Positive influencing factors rather than negative ones are the elements advisers and their clients must be cognisant of when determining whether an SMSF has control over a trust in which it is invested and as such potential in-house asset issues, an industry technical expert has said.

“There was an issue some years ago whereby if you had two people or funds that each had an entitlement to 50 per cent of the units in a unit trust did that mean … the individuals or the funds can block decisions, so did that give some sort of negative control over the trust,” SuperConcepts executive manager SMSF technical services Mark Ellem told delegates at the recent Chartered Accountants Australia and New Zealand National SMSF Conference 2017 held in Sydney.

“And if it does well then you have control of the trustee and that trust is now a related trust of the SMSF.

“But that was looked at by the tax office and determined it was not looking at [situations like this] from a negative point of view that if you can block decisions being made, so you end up with a consistent state of disagreement with no decisions being made, that’s not going to count as having control.

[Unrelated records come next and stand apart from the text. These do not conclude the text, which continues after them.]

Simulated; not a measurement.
{"formula": "CdSe", "space_group": "F-43m", "property": "spin–orbit splittings at the band edges", "method": {"name": "r²SCAN with spin–orbit coupling", "program": "dft", "known_error": "In our tests on 11 semiconductors with no atom heavier than tellurium, r²SCAN's split-off energies were typically 5% under the measured ones (in Carrier and Wei, arXiv:cond-mat/0403409), while its gaps are usually too narrow, and its spin splittings have had only one test against measurement (Sakano et al., arXiv:1205.3005)."}, "notes": ["The bands, and so the gap, were made self-consistent with spin–orbit coupling, with no atom moved."], "caution": "The crystal's structure or ground state is in some doubt; see the notes after the results.", "values": {"r²SCAN_gap_without_the_coupling_eV": 1.07, "r²SCAN_gap_with_the_coupling_eV": 0.96, "valence_top_at": "Γ", "conduction_bottom_at": "Γ", "valence_split_off_energy_eV": 0.35, "valence_spin_splitting_meV": 1, "conduction_spin_splitting_meV": 0, "conduction_spin_splitting_coefficient_α_eV_Å": "under 0.05"}, "measured": ["The measured band gap is 1.75 eV, at 10 K, on a film, taken here to be of the form with space group F-43m (Samarth et al., Applied Physics Letters, 1989).", "A measured gap includes the effects of vibrations and of spin–orbit coupling, which usually narrow it, and an optical one is lower again by the exciton's binding. Where the gap is indirect, a value that isn't said to be direct or indirect may be the lowest direct gap.", "Measured: band gap 1.7 eV (sphalerite, 300 K, direct).", "Measured: band gap 1.7 eV (zincblende, 300 K)."], "structure": {"cell": {"a": 6.102}, "sites": [["Cd", "4a", 0, 0, 0], ["Se", "4c", 0.25, 0.25, 0.25]], "relaxed_in": "r²SCAN+rVV10", "starting_structure": "a calculated one from the Materials Project"}, "ground_state": {"method": "r²SCAN+rVV10", "program": "dft", "energy_above_hull_meV_per_atom": 0, "magnetic_order": "none"}, "notes_on_the_results": {"notes": ["Without the coupling, the valence edge at Γ is a threefold level. With it, the edge there is fourfold, counting spins, and a twofold level lies 353 meV lower, which is the split-off energy.", "Without the coupling, the conduction edge isn't a threefold level that lies clear of the other bands, so it gets no split-off energy.", "Spins at the valence edge: the band's two branches lie within 1 meV of each other. At Γ the level is fourfold, or nearly, so no one Rashba coefficient describes it.", "Spins at the conduction edge: the band's two branches lie within 1 meV of each other. Near Γ they have no splitting that is linear in k, or one with a coefficient under 0.05 eV Å.", "The remaining notes are on the crystal's structure and ground state.", "At its size, the gap in r²SCAN+rVV10 is typically 20 to 40% too narrow, by our tests, and can be under half the real one."]}, "run_times": {"this_property": ["r²SCAN single point, 2 runs (2 atoms): 1 s (6×6×6 k-mesh) and 3 s (9×9×9 k-mesh) on 4 vCPUs.", "r²SCAN single point with band energies, 2 runs (2 atoms, 6×6×6 k-mesh): 2 s (bands at 2 k-points) and 3 s (bands at 45 k-points) on 4 vCPUs (Intel Xeon).", "r²SCAN+SOC single point with band energies (2 atoms, 6×6×6 k-mesh, with a search for the band edges): 9 s on 4 vCPUs (AMD EPYC).", "Together these used 72 vCPU-seconds."]}}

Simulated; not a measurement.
{"formula": "C10H5ClO3", "space_group": "P-1", "property": "Bader charges", "method": {"name": "r²SCAN+rVV10, with Bader's analysis of the density", "program": "our DFT code", "known_error": "In our tests on over 100 crystals, our DFT code's and VASP's mean charges of an element differed by 0.01 e in the median, and by about 0.3 e at most, in perchlorates, where our DFT code's match a calculation with all the electrons."}, "notes": ["Sites are numbered by element in the order of the structure's list, and are given only where an element's atoms differ by 0.05 e or more.", "A Bader charge is not an oxidation state: in a salt it's usually smaller, and in an alloy it also counts how the atoms share the space.", "Our own script averages the atoms' charges, and gives any maximum of the density on a bond between two like atoms of a non-metal or metalloid to those atoms.", "The remaining notes are on the crystal's structure and ground state.", "In a crystal of molecules, the gap in r²SCAN+rVV10 was typically 35 to 45% narrower than by G₀W₀ in our tests."], "structure": {"cell": {"a": 3.769, "b": 5.826, "c": 18.275, "alpha": 85.66, "beta": 88.2, "gamma": 85.41}, "sites": [["C", "2i", 0.0124, 0.2396, 0.201], ["C", "2i", 0.0347, 0.3062, 0.3344], ["C", "2i", 0.0825, 0.1988, 0.0644], ["C", "2i", 0.1076, 0.3753, 0.2608], ["C", "2i", 0.1233, 0.437, 0.3899], ["C", "2i", 0.1358, 0.3263, 0.1287], ["C", "2i", 0.2728, 0.5802, 0.2452], ["C", "2i", 0.2823, 0.6428, 0.3713], ["C", "2i", 0.2998, 0.5269, 0.1201], ["C", "2i", 0.3596, 0.7188, 0.2996], ["H", "2i", 0.0794, 0.9503, 0.9255], ["H", "2i", 0.0944, 0.8524, 0.6533], ["H", "2i", 0.0697, 0.3828, 0.4468], ["H", "2i", 0.3938, 0.6004, 0.0675], ["H", "2i", 0.4924, 0.8745, 0.2848], ["O", "2i", 0.1602, 0.9313, 0.7884], ["O", "2i", 0.2069, 0.2485, 0.0033], ["O", "2i", 0.3639, 0.6549, 0.1746], ["Cl", "2i", 0.3944, 0.8066, 0.4415]], "relaxed_in": "r²SCAN+rVV10", "starting_structure": "a measured one from the Crystallography Open Database"}, "values": {"mean_charges_e": {"C": 0.31, "H": 0.13, "O": -1.19, "Cl": -0.25}, "charges_of_unlike_sites_e": {"C1": 1.02, "C2": 0.0, "C3": 1.02, "C4": 0.0, "C5": 0.02, "C6": 0.0, "C7": 0.46, "C8": 0.04, "C9": 0.53, "C10": 0.07, "H1": 0.11, "H2": 0.09, "H3": 0.09, "H4": 0.2, "H5": 0.17}, "mean_basin_volumes_Å3": {"C": 9.1, "H": 5.7, "O": 16.5, "Cl": 29.7}}, "ground_state": {"method": "r²SCAN+rVV10", "program": "our DFT code", "energy_above_hull_meV_per_atom": 306, "magnetic_order": "none"}, "run_times": {"this_property": ["Our DFT code, r²SCAN+rVV10 single point with Bader charges (38 atoms, 100 k-points): 22 s on 16 vCPUs (AMD EPYC)."]}}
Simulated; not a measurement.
{"material": "amorphous Co₇₁B₁₅Hf₁₄", "nominal_atomic_percent": {"B": 15.0, "Co": 71.0, "Hf": 14.0}, "how_its_cells_were_made": "The learned potential PET-OMat-S 1.0 cooled 4 melts of about 100 atoms (starting temperature 3800 to 4200 K) at 100 to 110 K/ps, with its pressure corrected to DFT's, to 45% of their starting temperature, and then to 300 K in a few ps. VASP, in r²SCAN at one k-point, with collinear spin from a ferromagnetic start, then relaxed each glass's atoms and volume at 0 K. So fast a quench leaves more disorder than a real glass has, and the composition may really crystallise or unmix.", "cell": "Number 3 of 4. One cell's values scatter about the glass's.", "atoms_in_the_cell": {"B": 15, "Co": 71, "Hf": 14}, "structure": {"method": "A learned potential's quench, relaxed in r²SCAN by VASP.", "cubic_cell_side_angstrom": 10.433, "positions_angstrom": {"B": [[9.64, 3.76, 5.18], [0.8, 3.6, 7.46], [1.34, 1.67, 4.15], [0.97, 8.98, 0.47], [9.66, 9.14, 9.27], [1.4, 0.98, 9.29], [1.74, 4.46, 2.32], [3.64, 6.29, 0.57], [8.83, 0.08, 1.74], [8.24, 9.73, 8.36], [9.21, 6.86, 6.92], [3.19, 9.04, 9.26], [4.49, 7.41, 1.8], [7.25, 5.04, 4.32], [1.72, 9.85, 1.87]], "Co": [[0.14, 8.82, 2.35], [7.48, 4.21, 0.61], [2.71, 2.87, 7.5], [1.31, 9.91, 4.67], [7.4, 5.69, 2.45], [4.12, 6.55, 7.43], [2.58, 10.41, 0.19], [0.92, 6.53, 2.52], [9.67, 1.8, 4.81], [4.72, 4.15, 7.43], [2.33, 5.2, 6.87], [0.5, 7.01, 7.95], [1.53, 5.21, 4.33], [0.09, 7.25, 10.35], [6.69, 8.95, 9.63], [9.35, 2.84, 7.1], [7.27, 1.27, 8.18], [6.79, 9.18, 7.13], [9.8, 8.97, 6.96], [5.88, 5.33, 5.82], [2.96, 1.38, 5.4], [5.46, 6.54, 3.53], [9.36, 5.34, 3.97], [7.93, 1.05, 3.35], [0.07, 0.72, 2.86], [0.28, 3.3, 3.27], [3.78, 5.07, 9.35], [5.09, 7.75, 5.75], [4.95, 0.17, 9.84], [4.05, 3.44, 5.36], [6.51, 10.18, 1.54], [4.62, 7.88, 10.18], [1.12, 9.33, 8.92], [8.21, 3.45, 3.09], [5.64, 8.81, 3.53], [4.15, 9.84, 5.56], [7.96, 6.53, 0.22], [6.83, 2.03, 1.46], [5.49, 5.66, 0.88], [9.05, 7.14, 2.39], [2.85, 3.09, 3.39], [2.49, 7.07, 9.18], [6.93, 3.66, 7.79], [4.29, 9.57, 1.64], [8.51, 0.51, 6.41], [9.23, 2.15, 1.35], [6.48, 7.83, 1.45], [4.77, 8.81, 7.98], [8.45, 2.69, 9.59], [10.41, 0.23, 0.38], [3.34, 5.77, 2.59], [4.29, 1.64, 1.34], [3.61, 3.94, 1.03], [7.86, 0.53, 10.32], [3.19, 2.21, 9.59], [0.34, 2.72, 9.25], [3.02, 0.27, 8.15], [8.52, 7.68, 8.6], [9.65, 0.69, 8.63], [0.06, 5.21, 6.37], [3.7, 5.8, 5.02], [1.3, 4.84, 9.02], [9.43, 9.81, 4.62], [8.18, 5.15, 6.23], [6.8, 10.13, 5.09], [7.97, 9.08, 3.05], [1.84, 5.53, 0.6], [1.24, 3.21, 5.56], [2.45, 7.91, 1.15], [8.67, 8.78, 0.64], [2.69, 0.64, 2.96]], "Hf": [[5.58, 3.06, 9.87], [2.99, 8.25, 3.64], [1.55, 2.26, 1.18], [9.18, 5.05, 8.68], [5.0, 1.35, 7.11], [2.36, 8.44, 6.8], [0.15, 7.45, 4.89], [5.44, 3.95, 2.94], [7.22, 2.79, 5.42], [6.31, 6.23, 8.62], [5.09, 1.01, 3.73], [7.57, 7.44, 5.15], [0.87, 0.92, 6.8], [9.89, 4.74, 1.26]]}}, "density": {"method": "The volume that VASP's r²SCAN gave after the learned potential's quench.", "known_error": "Against 31 measured amorphous metals it was 3% high on average, and its root-mean-square error in a change was 9%.", "g_per_cm3": 10.0}}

“It looks at it from a positive viewpoint – can you actually control the trust?”

Ellem added if it was determined the SMSF had control of the trust in which it was invested the adviser and super fund trustees would then have to see if any exceptions applied to the situation.

“If no exceptions apply we’ve got an in-house asset subject to the 5 per cent rule,” he explained.

According to Ellem the exceptions to consider would be if the trust was a pre-11 August 1999 unit trust, which comes under the grandfathering rules regarding related party trusts, of whether the trust is a non-geared unit trust as stipulated in regulation 13.22C of the Superannuation Industry (Supervision) Regulations.